The paradox of plenty

The barrier between the homeless and the millions of empty homes is capitalism and capitalist property relations. In capitalist society, property rights are protected by law while human rights — like the right to food, shelter and a job — are not. During a capitalist economic crisis, when millions can’t find jobs, are losing their homes and are going hungry, the absurdity and cruelty of this system become glaringly obvious.

Throughout most of human history the chief economic problems have been rooted in scarcity and the hoarding of scarce resources by one segment of society at the expense of another.

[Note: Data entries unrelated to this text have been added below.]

Approximate values from a learned model for real and hypothetical materials

Compound  Symmetry  Case  Theory  Result
Y6TeSe3S2  C2/m  -  ML-r2SCAN  predicted energy band gap 0.00 eV
Sr3Cu2Mg2P4  P-3m1  (01-12) surface  ML-r2SCAN  surface energy per unit area 0.79 J/m²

Machine-learning estimates (not calculations):

Hf0.71Lu0.29O1.855 glass by ML-r2SCAN+rVV10 (remark: a learned potential made the glass) => bond length (mean) 2.145 Å
Hf0.62Y0.29In0.09O1.81 glass by ML-r2SCAN+rVV10 (remark: a learned potential made the glass) => bond length (mean) 2.172 Å
Zr0.96Y0.04O1.98 glass by ML-r2SCAN+rVV10 (remark: a learned potential made the glass) => bond length (mean) 2.141 Å
Si0.74Li0.16Y0.1O1.71 glass by ML-r2SCAN+rVV10 (remark: a learned potential made the glass) => bond length (mean) 1.766 Å
non-crystalline Co0.68Ni0.24Hf0.08 by ML-r2SCAN (remark: a learned potential made the glass) => bond length (mean) 2.543 Å
amorphous Cu93Si7 oxide by ML-r2SCAN+rVV10 (remark: a learned potential made the glass) => bond length (mean) 2.054 Å
non-crystalline Co0.56Fe0.36Y0.08 by ML-r2SCAN (remark: a learned potential made the glass) => bond length (mean) 2.628 Å
amorphous Si68Hf22Fe10 oxide by ML-r2SCAN+rVV10 (remark: a learned potential made the glass) => bond length (mean) 1.785 Å
Sn0.57In0.31Al0.12O1.785 glass by ML-r2SCAN+rVV10 (remark: a learned potential made the glass) => bond length (mean) 2.071 Å
amorphous Fe63Si37 oxide by ML-r2SCAN+rVV10 (remark: a learned potential made the glass) => bond length (mean) 1.862 Å
calcium silicon oxynitride glass (Si/(Ca+Si) = 0.45, N/(N+O) = 0.18) by ML-r2SCAN+rVV10 (remark: a learned potential made the glass) => bond length (mean) 2.152 Å
Ti0.72Ge0.28O2 glass by ML-r2SCAN+rVV10 (remark: a learned potential made the glass) => bond length (mean) 1.887 Å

The rise of capitalism and the dawn of the industrial revolution, however, which enormously expanded productivity, brought about an absurd new type of economic problem. In the early 1800s the French philosopher Charles Fourier was perhaps the first to describe this new problem when he reported on commercial markets becoming glutted with more products than could be afforded by the populace. He termed this phenomenon a “crise plethorique,” or a crisis of abundance.

What Fourier was seeing was the inherent law of capitalist overproduction in action. Two generations later, Karl Marx laid bare the inner workings of this system in his monumental work “Capital.”

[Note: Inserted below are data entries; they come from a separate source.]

Compound  Space group  Case  Functional  Remark  Depth ΔE of the deepest defect level from the closer of Ec and Ev [eV]
Zn6VO4(PO4)3  P1  W on V's site  ML-r2SCAN, against HSE06's band edges  -  1.38
Cd₂Ba₂As₂S  R3̄m, No. 166  Hᵢ center  ML-r2SCAN, against HSE06's band edges  -  0.312
Ga₅As₃S₃  Pmm2, No. 25  Hᵢ center  ML-r2SCAN+rVV10, against HSE06's band edges  -  0.301
VScO₄  I4₁/amd, No. 141  Cr(Sc) center  ML-r2SCAN, against HSE06's band edges  -  1.29
Ga7AlAs8  F-43m  interstitial N  ML-r2SCAN+rVV10, against HSE06's band edges  -  0.52
Ti₃O₃N₂  Cmcm, No. 63  Pd(Ti) center  ML-r2SCAN, against HSE06's band edges  -  1.18
Sn₂ZnCdSb₄  I4̄, No. 82  Niᵢ center  ML-r2SCAN+rVV10, against HSE06's band edges  -  0.097
Hf₂N₂IBr  P2₁/m, No. 11  Sb(N) center  ML-r2SCAN+rVV10, against HSE06's band edges  -  0.90
CdMgGe₂P₄  I4̄, No. 82  Rh(P) center  ML-r2SCAN, against HSE06's band edges  -  0.78
Bi₅La₃O₈I₄Cl₄  Pmm2, No. 25  Pb(Bi) center  ML-r2SCAN+rVV10, against HSE06's band edges  -  0.363
CuIn5Se4S4  P-42m  S vacancy  ML-r2SCAN+rVV10, against HSE06's band edges  -  0.354
In3AlP4  P-43m  Fe on In's site  ML-r2SCAN, against HSE06's band edges  -  0.69
Zn₂HgTe₃  Cc, No. 9  Nᵢ center  ML-r2SCAN+rVV10, against HSE06's band edges  -  0.469
TiCa₂Se₄  Pbca, No. 61  Mo(Ti) center  ML-r2SCAN+rVV10, against HSE06's band edges  -  0.61
C4H5N3S  P21/c  Si on N's site  ML-r2SCAN, against HSE06's band edges  -  1.77
olivine ZnEr₂S₄  -  Ag(Zn) center  ML-r2SCAN, against HSE06's band edges  4f levels left out  0.69
ZnCdSi₂P₄  I4̄, No. 82  Mgᵢ center  ML-r2SCAN, against HSE06's band edges  -  0.412
Hf₂CN₄  P3̄m1, No. 164  Ni(Hf) center  ML-r2SCAN, against HSE06's band edges  -  1.23
Al₃YN₄  Cm, No. 8  Be(Al) center  ML-r2SCAN, against HSE06's band edges  -  1.23
TaON  C2/m, No. 12  Asᵢ center  ML-r2SCAN, against HSE06's band edges  -  1.08
wurtzite-derived WZn₃N₄  -  Mo(W) center  ML-r2SCAN, against HSE06's band edges  -  0.487
WO3  Pnma  Ti on W's site  ML-r2SCAN, against HSE06's band edges  -  1.28
Cd₃Ge₂Pb₃Se₉  P1̄, No. 2  Cdᵢ center  ML-r2SCAN, against HSE06's band edges  -  0.56
Be₇HgS₈  F4̄3m, No. 216  Kᵢ center  ML-r2SCAN+rVV10, against HSE06's band edges  -  0.69
AlZn₂CuSe₄  I4̄2m, No. 121  Siᵢ center  ML-r2SCAN, against HSE06's band edges  -  1.06
IrY₃O₆  R3̄, No. 148  V(Ir) center  ML-r2SCAN, against HSE06's band edges  -  1.12
CdTe  P6₃mc, No. 186  Asᵢ center  ML-r2SCAN, against HSE06's band edges  -  0.66
ordered Ge₀.₅Si₀.₅O₂  P3₁21, No. 152  Clᵢ center  ML-r2SCAN, against HSE06's band edges  -  2.68
InBe₂CuTe₄  I4̄2m, No. 121  Niᵢ center  ML-r2SCAN, against HSE06's band edges  -  0.57
Ag2CdSiSe4  I-42m  P on Se's site  ML-r2SCAN+rVV10, against HSE06's band edges  -  0.53
ZrO2  Pca21  interstitial H  ML-r2SCAN, against HSE06's band edges  -  1.53
ZnSe  P6₃mc, No. 186  Coᵢ center  ML-r2SCAN, against HSE06's band edges  -  0.70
ML estimates for known or invented materials.

We ran ML-r²SCAN with HSE06 band edges on a HfZn2 contact to AlGaSb2 (110) (remark: this method failed a lab check) and found that its electron barrier height is 0.37 eV.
Approximate values from a learned model for known or invented materials (not calculations).

1. C4H8PCuOSe (P21/c): ML-r2SCAN+rVV10 shifted to the HSE06 gap refractive index at long wavelengths 1.88
2. TaGe (P4/mmm): ML-r2SCAN cohesive energy with spin-orbit coupling 5.80 eV/atom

Properties predicted by machine learning for known or invented materials (not simulated directly):

Calculations on monoclinic Au8RhIr3Li32 in Pm with ML-r2SCAN meta-GGA yield an rms band velocity at the Fermi level of 4.5 ×10⁵ m/s.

Under capitalism, each capitalist firm is compelled, by competition with rival firms, to produce the maximum amount of goods by exploiting the maximum amount of labor so as to gain the maximum amount of power and profit and thus avoid being overtaken by competitors. Because there is no coordination between rival firms regarding the limits of the market, there inevitably comes a point when the amount of goods produced exceeds the amount the workers can afford to buy.

When supply outpaces demand in this manner, markets become glutted and capitalists’ profits fall. Workers are laid off in large numbers as the glut lessens the capitalists’ need for their labor power. Unemployed workers are less able to consume, thus exacerbating the general crisis of overproduction

A look back at the U.S. housing market over the past decade reveals this process.

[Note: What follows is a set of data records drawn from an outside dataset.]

| formula | space group | case | theory | remark | result |
|---|---|---|---|---|---|
| YTmSe₃ | #160 | (Tm_Y + Y_Tm) defect complex, charge: 0 | ML-r2SCAN+rVV10 | - | energy to exchange two nearby atoms -0.13 eV |
| Y2Cu | P63/mmc | - | ML-DFT-PBEsol | - | shear modulus 20.2 GPa |
| Al₂GeSe | #166 | neutral Se monovacancy, under selenium-rich conditions | ML-r2SCAN+D4 | - | formation energy 4.00 eV |
| NdPdGa₂ | #63 | - | ML-DFT-r2SCAN | - | bulk modulus 94 GPa |
| amorphous As57Si9Se21S13 | - | - | ML-r2SCAN+D3 | a learned potential made the glass | estimated gap without tail states 1.60 eV |
| rhombohedral Ca₂PI(0001)/tetragonal TbPO₄(100) | - | - | ML-r2SCAN+rVV10 | this method failed a lab check | work of separation 0.32 J/m² |
| RbNbWO₆ | #146 | - | ML-DFT-HSE06 | - | electronic permittivity 3.97 |
| FeAs2 | Pnnm | C on As's site | ML-r2SCAN with HSE06 band edges | further charges may be stable | transition level above valence band (0/-1) 0.90 eV |
| PtAuInTe3 | Cmcm | (010) surface | ML-r2SCAN+rVV10 | - | work function 4.75 eV |
| Ba₂SnPd₄ | #59 | neutral Pd monovacancy, under palladium-rich conditions | ML-DFT-r2SCAN | - | formation energy 0.78 eV |
| a-SiO₂/(U,Y)O_x/a-HfO₂ (U:Y = 50:50 in the interlayer) | - | - | ML-DFT-r2SCAN | a learned potential made the glass; this method failed a lab check; the HfO2 is largely crystalline | threshold shift -0.212 V |
| Sc3Ga4Cu15O16 | P3m1 | - | ML-DFT-r2SCAN | - | shear modulus 37.1 GPa |
| HgIn₂Ga₂As₄S | #160 | H interstitial | ML-DFT-HSE06 | further charges may be stable | transition level above valence band (+1/0) 0.54 eV |
| ZrO₂ (zirconia) | #225 | (331) facet, from the bulk band edges | ML-DFT-r2SCAN | - | ionization energy 6.18 eV |
| monolayer WSSe (S side down) on NbN(100) | - | - | ML-r2SCAN+rVV10 with HSE06 band edges | this method failed a lab check | electron barrier 0.31 eV |
| amorphous As₃₈Sb₅Se₅₇ | - | - | ML-r2SCAN+D3 | a learned potential made the glass | formation energy -0.03 eV/atom |
| (001)-oriented Sr₂SnS₄ surface | #11 | from the bulk band edges | ML-DFT-r2SCAN | - | ionization energy 4.46 eV |
| F-43m GaN(110) on P21/m HfTe3(001) | - | - | ML-r2SCAN+rVV10 | this method failed a lab check | work of separation 0.45 J/m² |
| PdSiO₄ | #10 | - | ML-r2SCAN, quasi-harmonic to first order | - | mean linear thermal expansion at 300 K by r2SCAN 5.6 10⁻⁶/K |
| SnSe(010) [Cmcm]/hexagonal CdSe(0001)A heterojunction | - | - | ML-r2SCAN+rVV10 with HSE06 band edges | - | valence offset (film less substrate) 1.04 eV |
| BiCrO₃ (bismuth chromite) | #26 | - | ML-r2SCAN, averaged at 300 K, over all directions | - | mean hole mass 2.48 mₑ |
| K3Ca6PuSbO12 | Fm-3m | - | ML-DFT-r2SCAN | - | formation energy -2.76 eV/atom |
| amorphous Al₀.₄₉Si₀.₃₈Sr₀.₁₃O₁.₆₂₅ | - | - | ML-DFT-r2SCAN | a learned potential made the glass | static dielectric constant 6.92 |
| La4RhIn12 | Im-3m | - | ML-DFT-r2SCAN | - | shear modulus 39.8 GPa |
| Ba₂Ca₂BiSbS | #107 | - | ML-r2SCAN+rVV10 | without LO-TO splitting | highest zone-center phonon frequency 357 cm-1 |
| trigonal CaMg₂N₂(0001)/cubic Ge(110) heterojunction | - | - | ML-r2SCAN+rVV10 with HSE06 band edges | - | valence offset (film less substrate) -0.72 eV |
| (110)-oriented Mg₃Hg₂Te₅ surface | #119 | from the bulk band edges | ML-DFT-HSE06 | - | ionization energy 5.76 eV |
| In0.875Al0.125As0.8125P0.1875/In0.0625Al0.625Ga0.3125As0.1875Sb0.8125 on In0.375Ga0.625As(001) | - | - | ML-HSE06 with spin–orbit coupling | this method failed a lab check | electron barrier from the first layer into the second 0.78 eV |
| Si13.5Sc12.8Ta5.2Ti3.1O65.4 glass | - | - | ML-DFT-r2SCAN | a learned potential made the glass | estimated gap with tail states 3.49 eV |
| GaSn₂O₄ | #44 | - | ML-DFT-r2SCAN | - | formation energy -1.62 eV/atom |
| Rb₃Mg₂CuF₉ | #164 | - | ML-DFT-r2SCAN | - | mean electron effective mass 19.3 m_e |
| AgZn₂InSe₄ | #121 | - | ML-DFT-r2SCAN | - | static dielectric constant 10.4 |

From 2000 to 2006, home construction surged to record highs as firms in all areas of the housing sector, from construction companies to appliance makers, upped production and profited handsomely. But there eventually came a point when the surge in home construction outpaced the ability of workers in general to afford the housing units being produced.

By late 2006 the housing market was glutted with more units than could be sold at a profit and layoffs began across all areas of the housing trades. Housing prices fell as the glut set in, exposing the big banks and institutional investors to massive losses on the projects they had bankrolled through a host of securities and loans.

The ensuing financial meltdown led to more layoffs, foreclosures and evictions, and the downward spiral intensified. As 2010 draws to a close, millions of workers and their families are unemployed and homeless — while millions of homes and apartments sit vacant and the bankers and bosses sit back and count their bailout money.

The socialist solution

Simply put, capitalism is the root cause of unemployment and rising homelessness in recent years. And capitalist property relations are the sole reason why millions of perfectly good homes sit vacant while working class families crowd into already packed shelters and tent cities or freeze out on the street or in their cars.

The solution to the growing homelessness epidemic will not be found in government-produced charts and graphs. The solution can only be achieved through the struggle of the workers themselves.

Workers can, through militant action, force some reforms to ease their plight, like a government jobs plan and a moratorium on foreclosures and evictions. But ultimately, the struggle must be to abolish capitalism and replace it with socialism.

Under socialism, when the working class takes over the vast means of production it has created and liberates the factories, the mines, and so on to be used for the good of all, the anarchy of capitalist production for profit will be abolished. Production will be planned and the “bottom line” will be to satisfy human needs.

Through the development of socialism, the absurd calamity of rising homelessness amidst a sea of empty homes will be a thing of the past and the doors to human progress can truly be opened.